### [Your goal]
According to the mailing list message about std::vector's freestore management, what will std::vector do if no 'capacity hint' objects are supplied?

This is the mail archive of the libstdc++@gcc.gnu.org mailing list for the libstdc++ project.
Index Nav:	[Date Index] [Subject Index] [Author Index] [Thread Index]
Message Nav:	[Date Prev] [Date Next]	[Thread Prev] [Thread Next]
Other format:	[Raw text]
std::vector's freestore management

From: Daniel Kostecky <dk at kotelna dot sk>
To: "comp.std.c++ e-mail submission" <std-c++ at ncar dot ucar dot edu>, GCC std C++ library discussion <libstdc++ at gcc dot gnu dot org>
Date: Mon, 8 Apr 2002 20:47:51 +0200
Subject: std::vector's freestore management
Reply-to: Daniel Kostecky <dk at kotelna dot sk>
Dear C++ users,

The space overhead introduced in std::vector prevents the reallocation
from occuring too frequently. This in turn should make the programs
run faster, since less operations have to be performed.
Unfortunately, in special situations, e.g. when vectors consuming huge
amounts of memory are used, this space overhead may make the program
to run very slowly in swapping environments. Or even such a program
may fail with the out of memory error. The reason behind is that
the std::vector's space overhead is considerable in many vendors
implementations (roughly speaking twice the storage may be allocated
than it is required). Moreover, the standard provides the users
with no handy means to alter the behaviour defined
in the vendors' implementations.
A possible way how to circumvent this difficulty without compromising
the existing standards and the existing code is to enhance std::vector
by introducing special objects that will provide std::vector instances
with hints on what to do when the size is about to get changed.
These 'capacity hint' objects may be supplied by users when a special
behaviour is needed. If not supplied, std::vector will fall back
to the default behaviour.

Those interested in technical details are kindly ask to consult
the appendix.

Well, I'm afraid, that I'm about to create a patch against my favourite
vendor's, that is GNU's, std C++ library implementation. This will give
me more comfort when using std::vector in my projects.
I'm aware that it's generally not a good idea, but I failed to find
anything better. Since, it seems that I may easily fall in spending serious
effort, without obtaining relevant benefit, I would be much oblidged
for your critique, comments and advices.

### [Data]
0.1667, 0.4752], ["N", 0.1667, 0.6667, 0.4619], ["N", 0.3333, 1.0, 0.4619], ["N", 0.1667, 0.1667, 0.4619], ["N", 0.3333, 0.5, 0.4619], ["N", 0.5, 0.8333, 0.4619], ["N", 0.5, 0.3333, 0.4619], ["N", 0.6667, 0.6667, 0.4619], ["N", 0.8333, 1.0, 0.4619], ["N", 0.6667, 0.1667, 0.4619], ["N", 0.8333, 0.5, 0.4619], ["N", 0.0, 0.8333, 0.4619], ["N", 1.0, 0.3333, 0.4619], ["Ga", 0.1667, 0.6667, 0.4212], ["Ga", 0.3333, 1.0, 0.4212], ["Ga", 0.1667, 0.1667, 0.4212], ["Ga", 0.3333, 0.5, 0.4212], ["Ga", 0.5, 0.8333, 0.4212], ["Ga", 0.5, 0.3333, 0.4212], ["Ga", 0.6667, 0.6667, 0.4212], ["Ga", 0.8333, 1.0, 0.4212], ["Ga", 0.6667, 0.1667, 0.4212], ["Ga", 0.8333, 0.5, 0.4212], ["Ga", 0.0, 0.8333, 0.4212], ["Ga", 1.0, 0.3333, 0.4212], ["N", 0.0, 0.5, 0.4079], ["N", 0.1667, 0.8333, 0.4079], ["N", 0.0, 0.0, 0.4079], ["N", 0.1667, 0.3333, 0.4079], ["N", 0.3333, 0.6667, 0.4079], ["N", 0.3333, 0.1667, 0.4079], ["N", 0.5, 0.5, 0.4079], ["N", 0.6667, 0.8333, 0.4079], ["N", 0.5, 0.0, 0.4079], ["N", 0.6667, 0.3333, 0.4079], ["N", 0.8333, 0.6667, 0.4079], ["N", 0.8333, 0.1667, 0.4079], ["Ga", 0.0, 0.5, 0.3672], ["Ga", 0.1667, 0.8333, 0.3672], ["Ga", 0.0, 0.0, 0.3672], ["Ga", 0.1667, 0.3333, 0.3672], ["Ga", 0.3333, 0.6667, 0.3672], ["Ga", 0.3333, 0.1667, 0.3672], ["Ga", 0.5, 0.5, 0.3672], ["Ga", 0.6667, 0.8333, 0.3672], ["Ga", 0.5, 0.0, 0.3672], ["Ga", 0.6667, 0.3333, 0.3672], ["Ga", 0.8333, 0.6667, 0.3672], ["Ga", 0.8333, 0.1667, 0.3672], ["N", 0.1667, 0.6667, 0.3539], ["N", 0.3333, 1.0, 0.3539], ["N", 0.1667, 0.1667, 0.3539], ["N", 0.3333, 0.5, 0.3539], ["N", 0.5, 0.8333, 0.3539], ["N", 0.5, 0.3333, 0.3539], ["N", 0.6667, 0.6667, 0.3539], ["N", 0.8333, 1.0, 0.3539], ["N", 0.6667, 0.1667, 0.3539], ["N", 0.8333, 0.5, 0.3539], ["N", 0.0, 0.8333, 0.3539], ["N", 1.0, 0.3333, 0.3539], ["H", 0.3333, 1.0, 0.3327], ["H", 0.1667, 0.1667, 0.3327], ["H", 0.3333, 0.5, 0.3327], ["H", 0.5, 0.8333, 0.3327], ["H", 0.6667, 0.6667, 0.3327], ["H", 0.6667, 0.1667, 0.3327], ["H", 0.8333, 0.5, 0.3327], ["H", 0.0, 0.8333, 0.3327], ["H", 1.0, 0.3333, 0.3327], ["Ga", 0.003, 0.4991, 0.9993], ["Ga", 0.1691, 0.8416, 0.0027], ["Ga", 0.9973, 0.0052, 0.0022], ["Ga", 0.1693, 0.3326, 0.0017], ["Ga", 0.3399, 0.6664, 0.9989], ["Ga", 0.3283, 0.1625, 0.9996], ["Ga", 0.5017, 0.4993, 0.0038], ["Ga", 0.6702, 0.8377, 0.9984], ["Ga", 0.5036, 0.0032, 0.9986], ["Ga", 0.6626, 0.3387, 0.9982], ["Ga", 0.8406, 0.6728, 0.9997], ["Ga", 0.8354, 0.1741, 0.0002], ["N", 0.1692, 0.6694, 0.0108], ["N", 0.3379, 0.0018, 0.0137], ["N", 0.1677, 0.1672, 0.0148], ["N", 0.3364, 0.5022, 0.0152], ["N", 0.5021, 0.8351, 0.0123], ["N", 0.495, 0.3283, 0.0139], ["N", 0.6718, 0.6693, 0.0125], ["N", 0.8294, 0.0055, 0.014], ["N", 0.6664, 0.1735, 0.0124], ["N", 0.8366, 0.5013, 0.0119], ["N", 0.0011, 0.8388, 0.0148], ["N", 0.0046, 0.3378, 0.0138], ["Ga", 0.1672, 0.6664, 0.0533], ["Ga", 0.3351, 0.0012, 0.054], ["Ga", 0.1674, 0.1669, 0.0545], ["Ga", 0.3333, 0.5003, 0.0547], ["Ga", 0.5006, 0.8339, 0.0531], ["Ga", 0.4991, 0.3314, 0.0541], ["Ga", 0.6683, 0.6683, 0.0536], ["Ga", 0.8321, 0.0008, 0.054], ["Ga", 0.6662, 0.1676, 0.0531], ["Ga", 0.8334, 0.4996, 0.0532], ["Ga", 0.9996, 0.8341, 0.0547], ["Ga", 0.0004, 0.3336, 0.0541], ["N", 0.0, 0.5, 0.0673], ["N", 0.1667, 0.8333, 0.0673], ["N", 0.0, 0.0, 0.0673], ["N", 0.1667, 0.3333, 0.0673], ["N", 0.3333, 0.6667, 0.0673], ["N", 0.3333, 0.1667, 0.0673], ["N", 0.5, 0.5, 0.0673], ["N", 0.6667, 0.8333, 0.0673], ["N", 0.5, 0.0, 0.0673], ["N", 0.6667, 0.3333, 0.0673], ["N", 0.8333, 0.6667, 0.0673], ["N", 0.8333, 0.1667, 0.0673], ["Ga", 0.0, 0.5, 0.108], ["Ga", 0.1667, 0.8333, 0.108], ["Ga", 0.0, 0.0, 0.108], ["Ga", 0.1667, 0.3333, 0.108], ["Ga", 0.3333, 0.6667, 0.108], ["Ga", 0.3333, 0.1667, 0.108], ["Ga", 0.5, 0.5, 0.108], ["Ga", 0.6667, 0.8333, 0.108], ["Ga", 0.5, 0.0, 0.108], ["Ga", 0.6667, 0.3333, 0.108], ["Ga", 0.8333, 0.6667, 0.108], ["Ga", 0.8333, 0.1667, 0.108], ["N", 0.1667, 0.6667, 0.1213], ["N", 0.3333, 1.0, 0.1213], ["N", 0.1667, 0.1667, 0.1213], ["N", 0.3333, 0.5, 0.1213], ["N", 0.5, 0.8333, 0.1213], ["N", 0.5, 0.3333, 0.1213], ["N", 0.6667, 0.6667, 0.1213], ["N", 0.8333, 1.0, 0.1213], ["N", 0.6667, 0.1667, 0.1213], ["N", 0.8333, 0.5, 0.1213], ["N", 0.0, 0.8333, 0.1213], ["N", 1.0, 0.3333, 0.1213], ["Ga", 0.1667, 0.6667, 0.1619], ["Ga", 0.3333, 1.0, 0.1619], ["Ga", 0.1667, 0.1667, 0.1619], ["Ga", 0.3333, 0.5, 0.1619], ["Ga", 0.5, 0.8333, 0.1619], ["Ga", 0.5, 0.3333, 0.1619], ["Ga", 0.6667, 0.6667, 0.1619], ["Ga", 0.8333, 1.0, 0.1619], ["Ga", 0.6667, 0.1667, 0.1619], ["Ga", 0.8333, 0.5, 0.1619], ["Ga", 0.0, 0.8333, 0.1619], ["Ga", 1.0, 0.3333, 0.1619], ["N", 0.0, 0.5, 0.1752], ["N", 0.1667, 0.8333, 0.1752], ["N", 0.0, 0.0, 0.1752], ["N", 0.1667, 0.3333, 0.1752], ["N", 0.3333, 0.6667, 0.1752], ["N", 0.3333, 0.1667, 0.1752], ["N", 0.5, 0.5, 0.1752], ["N", 0.6667, 0.8333, 0.1752], ["N", 0.5, 0.0, 0.1752], ["N", 0.6667, 0.3333, 0.1752], ["N", 0.8333, 0.6667, 0.1752], ["N", 0.8333, 0.1667, 0.1752], ["Ga", 0.0, 0.5, 0.2159], ["Ga", 0.1667, 0.8333, 0.2159], ["Ga", 0.0, 0.0, 0.2159], ["Ga", 0.1667, 0.3333, 0.2159], ["Ga", 0.3333, 0.6667, 0.2159], ["Ga", 0.3333, 0.1667, 0.2159], ["Ga", 0.5, 0.5, 0.2159], ["Ga", 0.6667, 0.8333, 0.2159], ["Ga", 0.5, 0.0, 0.2159], ["Ga", 0.6667, 0.3333, 0.2159], ["Ga", 0.8333, 0.6667, 0.2159], ["Ga", 0.8333, 0.1667, 0.2159], ["N", 0.1667, 0.6667, 0.2292], ["N", 0.3333, 1.0, 0.2292], ["N", 0.1667, 0.1667, 0.2292], ["N", 0.3333, 0.5, 0.2292], ["N", 0.5, 0.8333, 0.2292], ["N", 0.5, 0.3333, 0.2292], ["N", 0.6667, 0.6667, 0.2292], ["N", 0.8333, 1.0, 0.2292], ["N", 0.6667, 0.1667, 0.2292], ["N", 0.8333, 0.5, 0.2292], ["N", 0.0, 0.8333, 0.2292], ["N", 1.0, 0.3333, 0.2292], ["H", 0.3333, 1.0, 0.2504], ["H", 0.1667, 0.1667, 0.2504], ["H", 0.3333, 0.5, 0.2504], ["H", 0.5, 0.8333, 0.2504], ["H", 0.6667, 0.6667, 0.2504], ["H", 0.6667, 0.1667, 0.2504], ["H", 0.8333, 0.5, 0.2504], ["H", 0.0, 0.8333, 0.2504], ["H", 1.0, 0.3333, 0.2504], ["O", 0.0522, 0.3348, 0.7946], ["B", 0.381, 0.9569, 0.7784], ["B", 0.2397, 0.6421, 0.8935], ["B", 0.4586, 0.9591, 0.6466], ["O", 0.1305, 0.9149, 0.8476], ["O", 0.9457, 0.1957, 0.7028], ["O", 0.8964, 0.6935, 0.9629], ["B", 0.2239, 0.3014, 0.844], ["B", 0.8488, 0.2274, 0.6471], ["O", 0.4528, 0.2887, 0.7344], ["O", 0.3389, 0.085, 0.825], ["O", 0.683, 0.9379, 0.8019], ["O", 0.3782, 0.0098, 0.6585], ["O", 0.4032, 0.3902, 0.6961], ["B", 0.163, 0.8205, 0.7564], ["B", 0.5668, 0.4337, 0.9487], ["B", 0.4007, 0.5311, 0.6328], ["O", 0.2264, 0.7522, 0.8847], ["O", 0.8386, 0.2267, 0.9639], ["B", 0.0752, 0.5705, 0.9332], ["Si", 0.547, 0.0142, 0.9294], ["O", 0.9276, 0.8673, 0.8163], ["B", 0.3018, 0.3802, 0.6788], ["O", 0.3962, 0.8425, 0.707], ["O", 0.7457, 0.288, 0.7136], ["O", 0.3507, 0.4543, 0.9204], ["O", 0.0616, 0.6844, 0.9324], ["O", 0.5651, 0.4501, 0.9205], ["B", 0.6586, 0.8693, 0.7406], ["B", 0.8213, 0.0349, 0.8079], ["O", 0.7613, 0.2992, 0.8779], ["B", 0.3835, 0.4777, 0.7676], ["Si", 0.7059, 0.6806, 0.6708], ["B", 0.921, 0.937, 0.7278], ["O", 0.65, 0.9519, 0.9237], ["B", 0.1847, 0.006, 0.9514], ["B", 0.2616, 0.7907, 0.7142], ["O", 0.6599, 0.8648, 0.6213], ["O", 0.8956, 0.4516, 0.7449], ["O", 0.1623, 0.6577, 0.7068], ["O", 0.3517, 0.6274, 0.9621], ["O", 0.7419, 0.6525, 0.7515], ["O", 0.0299, 0.7138, 0.7587], ["O", 0.9133, 0.0885, 0.786], ["B", 0.6812, 0.2548, 0.7922], ["O", 0.0343, 0.0673, 0.7272], ["O", 0.2502, 0.4223, 0.8567], ["B", 0.0227, 0.746, 0.9522], ["O", 0.1672, 0.2894, 0.6854], ["O", 0.9287, 0.4959, 0.6948], ["O", 0.0911, 0.1889, 0.8431], ["B", 0.6993, 0.1929, 0.6927], ["B", 0.6064, 0.9964, 0.7934], ["B", 0.9933, 0.2213, 0.7771], ["B", 0.3978, 0.366, 0.7242], ["O", 0.9758, 0.9569, 0.6222], ["O", 0.9252, 0.4648, 0.8456], ["B", 0.356, 0.5175, 0.8726], ["O", 0.4633, 0.9211, 0.7934], ["O", 0.2388, 0.8717, 0.7803], ["B", 0.2749, 0.9966, 0.8469], ["O", 0.9871, 0.0381, 0.9662], ["B", 0.7476, 0.2665, 0.9053], ["O", 0.8682, 0.3451, 0.9208], ["B", 0.3396, 0.2008, 0.8144], ["O", 0.8559, 0.8084, 0.6609], ["O", 0.5025, 0.007, 0.9613], ["O", 0.1962, 0.349, 0.9645], ["O", 0.0229, 0.539, 0.6219], ["O", 0.3504, 0.9877, 0.8681], ["O", 0.0956, 0.9892, 0.9297], ["B", 0.0304, 0.2473, 0.68], ["O", 0.5906, 0.727, 0.663], ["O", 0.8119, 0.2122, 0.62], ["O", 0.7045, 0.6522, 0.7037], ["O", 0.8362, 0.7034, 0.6184], ["O", 0.1528, 0.5494, 0.9142], ["O", 0.1356, 0.5556, 0.772], ["B", 0.6052, 0.4665, 0.6331], ["O", 0.3285, 0.2916, 0.8318], ["O", 0.4717, 0.5038, 0.8795], ["O", 0.3308, 0.4577, 0.6551], ["O", 0.6767, 0.1337, 0.7852], ["B", 0.8999, 0.3372, 0.9475], ["O", 0.0169, 0.2512, 0.7493], ["O", 0.29, 0.1209, 0.9622], ["O", 0.1587, 0.7937, 0.6207], ["B", 0.7928, 0.7058, 0.7258], ["O", 0.982, 0.2551, 0.6545], ["Si", 0.9906, 0.5605, 0.7686], ["O", 0.925, 0.8191, 0.7223], ["B", 0.4677, 0.4711, 0.9067], ["O", 0.3309, 0.1403, 0.6212], ["B", 0.8652, 0.4421, 0.82], ["B", 0.586, 0.8212, 0.645], ["B", 0.38, 0.0666, 0.6329], ["B", 0.9775, 0.9904, 0.94], ["O", 0.6441, 0.3907, 0.9622], ["B", 0.3276, 0.889, 0.888], ["B", 0.6193, 0.6424, 0.76], ["O", 0.5218, 0.5303, 0.7745], ["O", 0.6913, 0.8364, 0.9614], ["B", 0.0275, 0.8924, 0.8309], ["O", 0.9585, 0.2839, 0.8631], ["O", 0.7952, 0.9303, 0.7331], ["O", 0.9198, 0.5348, 0.7988], ["O", 0.7518, 0.2124, 0.6663], ["O", 0.6425, 0.3855, 0.6197], ["O", 0.3714, 0.6199, 0.6193], ["O", 0.859, 0.9454, 0.9248], ["B", 0.8798, 0.3478, 0.8622], ["O", 0.5022, 0.8738, 0.6544], ["O", 0.3592, 0.2305, 0.7867], ["B", 0.7323, 0.9119, 0.9375], ["O", 0.2263, 0.8677, 0.7312], ["Si", 0.3334, 0.4794, 0.9524], ["O", 0.8497, 0.0875, 0.8341], ["O", 0.499, 0.4951, 0.6201], ["O", 0.5786, 0.0688, 0.6971], ["O", 0.7487, 0.3149, 0.8164], ["O", 0.2931, 0.4822, 0.7858], ["O", 0.5962, 0.9465, 0.7357], ["B", 0.9991, 0.1709, 0.7268], ["B", 0.5223, 0.9557, 0.7139], ["O", 0.5838, 0.7411, 0.7526], ["O", 0.34, 0.4228, 0.7413], ["B", 0.9677, 0.1892, 0.8466], ["Si", 0.4668, 0.2269, 0.7638], ["O", 0.011, 0.4739, 0.9568], ["O", 0.0793, 0.6747, 0.663], ["O", 0.4334, 0.0686, 0.7607], ["O", 0.6222, 0.315, 0.7769], ["B", 0.8937, 0.8268, 0.633], ["B", 0.0558, 0.6093, 0.688], ["B", 0.8621, 0.4155, 0.7177], ["O", 0.4794, 0.4739, 0.9645], ["B", 0.0848, 0.6672, 0.6346], ["O", 0.6258, 0.1724, 0.9171], ["O", 0.1436, 0.8697, 0.9638], ["O", 0.4048, 0.9243, 0.9116], ["B", 0.1604, 0.459, 0.7836], ["O", 0.3441, 0.627, 0.8824], ["O", 0.6525, 0.5263, 0.6579], ["O", 0.473, 0.0211, 0.6193]]}, "definitions": "The barrier for holes is the channel's valence edge less the insulator's, and that for electrons is the insulator's conduction edge less the channel's. By our own rule, the glass's valence edge passes over one filled level for every 20 anions, which in oxides usually puts it 0.2 to 0.7 eV under the highest, and with nitrogen can put it further. Its conduction edge passes over up to as many empty levels that are spread over fewer than ten atoms.", "run_times": ["r²SCAN and HSE06 on the channel's crystal (4 atoms): 11 s on 16 vCPUs (Intel Xeon).", "melt, quench and vibrations of the glass with PET-MAD, 6 runs (130 atoms): 2,673 to 3,858 s each on 4 vCPUs (AMD EPYC).", "r²SCAN relaxation of the glass in the DFT code, 6 runs (130 atoms): 301 to 851 s each on 16 vCPUs (AMD EPYC).", "levels of the glass in the DFT code, once with HSE06 and twice with dielectric-dependent PBE0, 6 runs (130 atoms): 257 to 444 s each on 16 vCPUs (AMD EPYC).", "melt and quench of the insulator on the channel with PET-MAD, 10 runs (312 atoms): 668 to 2,491 s each on 16 vCPUs (AMD EPYC, Intel Xeon).", "r²SCAN relaxation of the stack in the DFT code, 10 runs (402 atoms): 448 to 689 s each on 16 vCPUs (AMD EPYC, Intel Xeon)."]}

### [Task response]
It will fall back to the default behaviour.